According to the blog post on data visibility for vSphere admins, what kind of disks does encryption in the disk array usually leverage?

_SELECTED EXCERPT_
****************
Monday, June 15, 2015

No data visibility for vSphere Admin

Recently I did very quick (time constrained) conceptual/logical design exercise for one customer who had virtualization first strategy and was willing to virtualize his Tier 1 business critical applications. One his requirement was to preclude data visibility for VMware vSphere admins.

I was quickly thinking how to fulfill this particular requirement and my first general answer was ENCRYPTION. The customer asked me to tell him more about encryption possibilities and I listed him following options.

Option 1/ Encryption in the Guest OS 

Product examples Microsoft BitLocker, HyTrust, SafeNet, etc.
Very nice comparison of disk encryption softwares is here.

Option 2/ Application level encryption

Product examples Database Encryption in SQL Server 2008 and higher, Oracle Database Transparent Encryption, etc.

Option 3/ Encryption in the Fibre Channel SAN

Example is Brocade SAN Encryption Solution or Cisco MDS 9000 Family Storage Media Encryption.

Option 4/ Encryption in the Disk Array

Data encryption behind storage controllers. Usually leveraging Self Encrypted Disks (aka SED).

Next logical question was ... what is the performance impact?.
My quick answer was that there is definitely performance overhead in software encryption but no performance overhead with hardware encryption as it is offloaded into the special ASICs.

Hmm... Right, the most appropriate answer would be that hardware solutions are designed to have none or negligible performance impact. I always recommend to do testing before any real use in production but that's what hardware vendors claim at least in their white papers. Specifically in option (3) storage IO has to be redirected to the encryption module/appliance in the SAN which should be order of magnitude less that typical IO response time therefore impact on storage latency should be theoretically none or negligible.
****************
_GIVEN INFORMATION_
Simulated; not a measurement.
{"material": "amorphous SiO₂/largely crystalline HfO₂ with an oxide layer of 75% Sc and 25% La", "family": "dipole layers between amorphous silica and largely crystalline hafnia", "design": {"dopant": "La", "codopant": "Sc", "share": 75}, "added_cations_1e14_per_cm2": {"La": 1.81, "Sc": 5.44}, "method": "Learned potentials made this structure. NEP89 quenched the two films, and PET-MAD relaxed them, and then, with every mass set to 25 u, melted the middle of the stack at 5000 K, held it at 3200 K for 4.5 ps, cooled it to 1400 K in 9 ps and then to 100 K, and relaxed it. r²SCAN at 500 eV (PAW, Γ point, dipole correction) then relaxed it for up to 12 steps, towards 0.12 eV/Å. Atoms tagged 0 stayed where the potentials put them, and those tagged 2 moved as one body. The undoped stacks' and crystalline oxides' values were calculated beforehand in the DFT code, with the same PAW files. A threshold shift is the vacuum step of a blank, which is the same stack with a layer of HfO₂, less this stack's.", "check_against_measurements": "This method missed its check: for six elements, differences between mean shifts were 0.32 V off, where 0.25 was allowed and predicting no change gives 0.44. That supports a large change's direction, and not its size. The other quantities are unchecked. Measured with Sc alone, in other stacks: −0.05 V for a whole film of its oxide, with fixed charge taken out (Adachi et al., ECS Transactions 11(4), 157, 2007).", "limits": "There is no silicon channel, gate metal or fixed charge, and the layer was put at the interface by hand. The potentials have no explicit long-range electrostatics. PET-MAD's energies favour large dipoles more than r²SCAN's do, so it probably exaggerates differences between layers. The slab's free faces can set its gap. The melt's height is fixed by an assumed volume for each oxide, which the added thickness mostly repeats.", "note": "This is one small glass. Its step scatters from glass to glass by 0.6 to 1.2 V, depending on the layer, so only the mean of many is a prediction. A state's shares are as the DFT code divides it among the atoms, and another division would give other shares.", "zero_of_the_shifts": "The blank only adds HfO₂ to HfO₂, which should shift nothing, yet its vacuum step lies 0.26 ± 0.05 V from that of the stack with no layer, for an unknown cause. So the zero of these shifts is unsure by about that much, and those from the blank were mostly more negative than the measured ones.", "threshold_shift_of_all_cells_V": {"mean": -0.344, "standard_error": 0.061, "cells": 128, "mean_from_the_stack_with_no_layer": -0.079}, "r2SCAN": {"vacuum_step_hafnia_less_silica_eV": -1.522, "slab_gap_eV": 4.511, "highest_filled_state_shares": {"Si": 0.0, "O": 0.95, "Hf": 0.05, "Sc": 0.0, "La": 0.0}, "lowest_empty_state_shares": {"Si": 0.01, "O": 0.31, "Hf": 0.29, "Sc": 0.34, "La": 0.05}, "threshold_shift_V": -0.261, "largest_force_left_eV_per_angstrom": 0.09, "dopants": {"La": {"effective_coordination_number": 6.27, "oxygen_bond_angstrom": 2.483, "share_of_its_oxygens_on_Si": 0.36, "share_of_its_oxygens_on_Hf": 0.71}, "Sc": {"effective_coordination_number": 4.68, "oxygen_bond_angstrom": 2.075, "share_of_its_oxygens_on_Si": 0.44, "share_of_its_oxygens_on_Hf": 0.63}}, "Si_O_Si_bridges": 41, "oxygens_on_one_Si": 14, "O_O_bonds": 0}, "structure_from_the_learned_potentials": {"cell_angstrom": [10.5, 10.5, 29.0], "elements": "Si Si Si O O Si O Si O O O O O Si O Si O Si O O O Si O O Si O O O O O Si Si Si O Si Si O Si O O O O Si O Si O O O O O Si Si O O O Si Si O O O Si O O Si O O O O O O O O O O Hf O Hf Hf Hf O O Hf O O O O O O Hf Hf O Hf Hf O O Hf Hf O O Hf Hf Hf O O O Hf O Hf O Hf Hf O O O O O Hf O O Hf O O O O O O O O O O Hf O O O O O Hf O O Hf O O O Hf Sc O Sc O Sc Sc O O O O O O O Sc O La Sc O La O", "tags": "01111111100001010101110111110010001100111110011111000000000100001001011121112222112112211221212212122121211122121112112211112121121122212122222111111111111111111111", "positions_angstrom": [[6.223, 4.49, 6.547], [6.076, 4.19, 9.659], [8.825, 3.768, 11.152], [1.362, 5.433, 12.357], [9.151, 0.502, 13.961], [0.449, 5.75, 11.023], [0.828, 4.956, 9.63], [6.178, 8.917, 12.039], [5.715, 3.001, 14.509], [4.187, 0.811, 5.897], [7.568, 8.087, 5.998], [6.368, 3.982, 8.075], [7.666, 4.291, 5.799], [3.3, 8.275, 12.154], [9.73, 7.758, 7.48], [4.673, 2.072, 11.366], [4.166, 2.169, 8.091], [7.912, 10.142, 14.489], [9.373, 4.705, 7.734], [9.444, 5.258, 11.423], [3.565, 2.391, 12.563], [2.181, 1.756, 13.248], [4.89, 8.663, 6.352], [3.799, 1.614, 15.863], [2.978, 0.156, 15.601], [3.869, 7.072, 11.231], [5.626, 5.71, 9.942], [6.398, 7.326, 11.935], [3.679, 10.112, 8.19], [10.27, 10.38, 7.207], [6.924, 9.438, 9.004], [9.988, 9.17, 8.221], [6.169, 7.696, 6.807], [6.127, 0.39, 8.372], [5.27, 6.271, 11.407], [1.786, 6.155, 13.78], [9.416, 6.224, 5.45], [9.2, 7.764, 5.945], [9.631, 3.068, 9.912], [4.919, 3.282, 10.344], [2.883, 0.394, 13.931], [0.482, 7.32, 10.76], [0.872, 8.885, 10.505], [8.571, 9.499, 8.898], [10.389, 3.931, 8.746], [5.139, 5.149, 12.545], [6.531, 9.517, 10.579], [7.336, 3.886, 10.601], [2.28, 9.142, 11.273], [9.01, 2.889, 12.48], [9.216, 4.729, 6.104], [3.746, 9.859, 6.57], [6.428, 7.874, 8.431], [5.076, 3.48, 5.942], [2.205, 9.547, 6.03], [0.645, 10.102, 5.874], [0.906, 2.618, 6.204], [0.977, 9.071, 8.841], [0.717, 1.18, 5.402], [2.583, 7.557, 13.449], [3.995, 2.358, 6.471], [5.842, 6.102, 6.509], [2.51, 2.918, 6.079], [4.596, 0.791, 8.853], [4.182, 0.866, 10.396], [0.59, 2.769, 7.824], [10.373, 3.712, 5.528], [1.103, 1.45, 12.152], [10.183, 8.895, 5.179], [1.556, 2.683, 14.425], [5.902, 1.486, 12.211], [2.827, 5.12, 14.586], [9.747, 4.641, 21.999], [2.764, 0.867, 18.297], [7.978, 4.945, 17.778], [1.0, 8.527, 19.78], [0.998, 0.506, 22.292], [6.246, 8.414, 23.389], [2.742, 3.167, 23.391], [6.246, 9.888, 22.0], [6.407, 3.554, 18.371], [9.817, 1.911, 19.698], [6.246, 1.915, 21.806], [0.996, 0.692, 20.15], [4.533, 8.542, 20.013], [4.494, 1.871, 23.764], [0.996, 1.876, 23.764], [4.534, 0.78, 20.196], [6.082, 2.05, 19.746], [9.746, 3.169, 23.391], [2.748, 9.891, 22.006], [9.753, 7.45, 19.601], [6.243, 3.166, 23.391], [5.304, 6.618, 15.244], [0.996, 7.124, 23.765], [9.749, 8.418, 23.393], [6.089, 2.496, 16.449], [2.747, 1.918, 21.806], [0.94, 3.191, 19.971], [4.496, 0.504, 22.291], [4.494, 5.752, 22.285], [4.861, 4.932, 14.476], [6.249, 7.164, 21.802], [5.89, 8.667, 17.875], [7.992, 1.871, 23.762], [1.116, 10.005, 18.239], [0.658, 4.023, 16.565], [2.708, 2.194, 19.735], [7.997, 7.121, 23.758], [0.996, 5.757, 22.288], [6.292, 7.423, 19.646], [0.992, 4.318, 23.818], [9.298, 3.666, 18.772], [6.227, 6.07, 18.063], [4.529, 6.003, 20.168], [4.495, 4.312, 23.812], [0.681, 4.577, 18.543], [8.004, 6.035, 20.054], [9.752, 1.92, 21.808], [2.747, 8.416, 23.391], [1.539, 10.361, 16.22], [7.904, 3.286, 16.359], [8.487, 5.729, 15.931], [7.931, 1.115, 20.051], [7.994, 4.313, 23.814], [8.026, 8.572, 19.578], [9.749, 9.89, 22.004], [9.943, 0.783, 18.072], [4.443, 3.298, 19.939], [6.245, 4.638, 21.999], [2.831, 7.447, 19.635], [5.94, 1.027, 17.962], [4.498, 7.119, 23.758], [2.745, 7.168, 21.804], [9.757, 7.17, 21.805], [2.645, 3.761, 18.212], [7.995, 5.753, 22.287], [1.083, 5.99, 19.998], [2.743, 4.64, 22.003], [7.996, 0.502, 22.291], [4.498, 9.561, 23.816], [7.995, 9.562, 23.817], [0.998, 9.566, 23.821], [4.553, 4.782, 18.505], [4.413, 10.032, 18.564], [6.804, 0.628, 15.303], [9.665, 7.309, 16.046], [4.626, 4.061, 16.492], [4.527, 7.722, 16.655], [9.773, 0.914, 12.134], [4.126, 9.541, 15.826], [0.468, 6.39, 14.703], [10.203, 9.808, 11.081], [4.619, 9.193, 12.527], [10.02, 8.59, 17.683], [2.863, 8.801, 18.079], [3.383, 6.369, 17.894], [2.538, 3.401, 16.087], [9.785, 6.112, 18.024], [9.661, 3.859, 14.806], [5.165, 1.096, 13.945], [8.385, 8.936, 15.487], [7.968, 9.991, 17.688], [7.046, 9.584, 13.215]]}, "structure_after_r2SCAN": {"cell_angstrom": [10.5, 10.5, 29.0], "elements": "Si Si Si O O Si O Si O O O O O Si O Si O Si O O O Si O O Si O O O O O Si Si Si O Si Si O Si O O O O Si O Si O O O O O Si Si O O O Si Si O O O Si O O Si O O O O O O O O O O Hf O Hf Hf Hf O O Hf O O O O O O Hf Hf O Hf Hf O O Hf Hf O O Hf Hf Hf O O O Hf O Hf O Hf Hf O O O O O Hf O O Hf O O O O O O O O O O Hf O O O O O Hf O O Hf O O O Hf Sc O Sc O Sc Sc O O O O O O O Sc O La Sc O La O", "tags": "01111111100001010101110111110010001100111110011111000000000100001001011121112222112112211221212212122121211122121112112211112121121122212122222111111111111111111111", "positions_angstrom": [[6.223, 4.49, 6.547], [6.133, 4.264, 9.64], [8.877, 3.881, 11.176], [1.628, 5.426, 12.251], [9.362, 0.473, 13.68], [0.613, 5.764, 11.002], [0.861, 4.954, 9.593], [6.263, 8.934, 11.999], [6.033, 3.023, 14.33], [4.187, 0.811, 5.897], [7.568, 8.087, 5.998], [6.368, 3.982, 8.075], [7.666, 4.291, 5.799], [3.384, 8.386, 12.088], [9.73, 7.758, 7.48], [4.807, 2.049, 11.336], [4.166, 2.169, 8.091], [8.161, 10.163, 14.327], [9.373, 4.705, 7.734], [9.641, 5.283, 11.527], [3.74, 2.415, 12.534], [2.299, 1.783, 13.082], [4.89, 8.663, 6.352], [3.967, 1.603, 15.508], [3.147, 0.138, 15.305], [3.915, 7.225, 11.092], [5.54, 5.747, 9.816], [6.442, 7.339, 11.833], [3.679, 10.112, 8.19], [10.27, 10.38, 7.207], [6.93, 9.448, 8.982], [9.988, 9.17, 8.221], [6.169, 7.696, 6.807], [6.127, 0.39, 8.372], [5.262, 6.35, 11.279], [2.035, 6.157, 13.673], [9.416, 6.224, 5.45], [9.2, 7.764, 5.945], [9.629, 3.099, 9.937], [5.101, 3.24, 10.319], [2.849, 0.332, 13.68], [0.613, 7.336, 10.777], [0.93, 8.912, 10.493], [8.571, 9.499, 8.898], [10.389, 3.931, 8.746], [5.103, 5.206, 12.388], [6.594, 9.56, 10.558], [7.436, 4.21, 10.588], [2.319, 9.247, 11.26], [9.012, 2.951, 12.466], [9.216, 4.729, 6.104], [3.746, 9.859, 6.57], [6.428, 7.874, 8.431], [5.076, 3.48, 5.942], [2.205, 9.547, 6.03], [0.645, 10.102, 5.874], [0.906, 2.618, 6.204], [0.977, 9.071, 8.841], [0.717, 1.18, 5.402], [2.757, 7.597, 13.387], [3.995, 2.358, 6.471], [5.842, 6.102, 6.509], [2.51, 2.918, 6.079], [4.596, 0.791, 8.853], [4.208, 0.871, 10.396], [0.59, 2.769, 7.824], [10.373, 3.712, 5.528], [1.229, 1.648, 11.927], [10.183, 8.895, 5.179], [1.7, 2.702, 14.282], [6.057, 1.432, 12.117], [3.061, 5.134, 14.494], [10.096, 4.729, 21.767], [3.086, 0.991, 18.032], [8.313, 5.084, 17.665], [1.352, 8.622, 19.586], [1.347, 0.594, 22.06], [6.596, 8.503, 23.157], [3.092, 3.256, 23.159], [6.596, 9.977, 21.768], [6.773, 3.67, 18.193], [10.156, 2.014, 19.476], [6.595, 2.004, 21.574], [1.349, 0.785, 19.923], [4.864, 8.648, 19.797], [4.844, 1.96, 23.532], [1.346, 1.965, 23.532], [4.868, 0.877, 19.964], [6.419, 2.151, 19.525], [10.095, 3.258, 23.159], [3.097, 9.979, 21.773], [10.107, 7.555, 19.386], [6.592, 3.255, 23.159], [5.563, 6.615, 15.042], [1.346, 7.213, 23.533], [10.099, 8.507, 23.161], [6.516, 2.6, 16.243], [3.096, 2.007, 21.574], [1.282, 3.278, 19.776], [4.845, 0.593, 22.059], [4.843, 5.841, 22.052], [5.095, 4.922, 14.321], [6.599, 7.253, 21.57], [6.189, 8.776, 17.645], [8.341, 1.96, 23.53], [1.435, 10.094, 18.047], [0.96, 4.065, 16.409], [3.047, 2.289, 19.505], [8.346, 7.21, 23.526], [1.345, 5.846, 22.056], [6.593, 7.531, 19.412], [1.342, 4.407, 23.586], [9.637, 3.766, 18.598], [6.528, 6.178, 17.847], [4.856, 6.093, 19.944], [4.844, 4.401, 23.58], [1.021, 4.667, 18.354], [8.345, 6.091, 19.777], [10.102, 2.009, 21.576], [3.096, 8.505, 23.159], [1.77, 10.323, 16.037], [8.285, 3.396, 16.182], [8.735, 5.885, 15.823], [8.273, 1.197, 19.814], [8.344, 4.402, 23.582], [8.34, 8.639, 19.385], [10.098, 9.979, 21.772], [10.285, 0.896, 17.853], [4.784, 3.389, 19.712], [6.595, 4.726, 21.767], [3.174, 7.54, 19.412], [6.259, 1.14, 17.742], [4.847, 7.208, 23.526], [3.094, 7.256, 21.572], [10.106, 7.259, 21.573], [2.969, 3.87, 18.02], [8.344, 5.841, 22.055], [1.435, 6.088, 19.802], [3.092, 4.729, 21.77], [8.345, 0.591, 22.059], [4.848, 9.65, 23.584], [8.344, 9.651, 23.585], [1.348, 9.655, 23.589], [4.882, 4.865, 18.278], [4.735, 10.147, 18.325], [7.142, 0.695, 15.189], [9.962, 7.396, 15.894], [4.926, 4.043, 16.316], [4.832, 7.804, 16.412], [9.902, 1.057, 11.896], [4.377, 9.592, 15.482], [0.694, 6.372, 14.562], [10.247, 9.833, 11.031], [4.72, 9.259, 12.472], [10.326, 8.696, 17.538], [3.2, 8.901, 17.86], [3.725, 6.471, 17.668], [2.79, 3.378, 15.908], [10.175, 6.217, 17.818], [9.961, 3.996, 14.618], [5.426, 1.057, 13.894], [8.684, 9.002, 15.34], [8.296, 10.095, 17.525], [7.129, 9.572, 13.199]]}, "run_times": ["melt and quench of 2 cells with the learned potential PET-MAD, 64 runs (164 atoms): 1,986 to 5,424 s each on 4 vCPUs (AMD EPYC, Intel Xeon).", "r²SCAN relaxation, 128 runs (164 atoms): 110 to 802 s each on 16 vCPUs (AMD EPYC, Intel Xeon).", "HSE06 single point, 4 runs (164 atoms): 373 to 626 s each on 16 vCPUs (AMD EPYC, Intel Xeon)."]}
****************
_ANSWER TO THIS TASK_
It usually leverages Self Encrypted Disks (aka SED).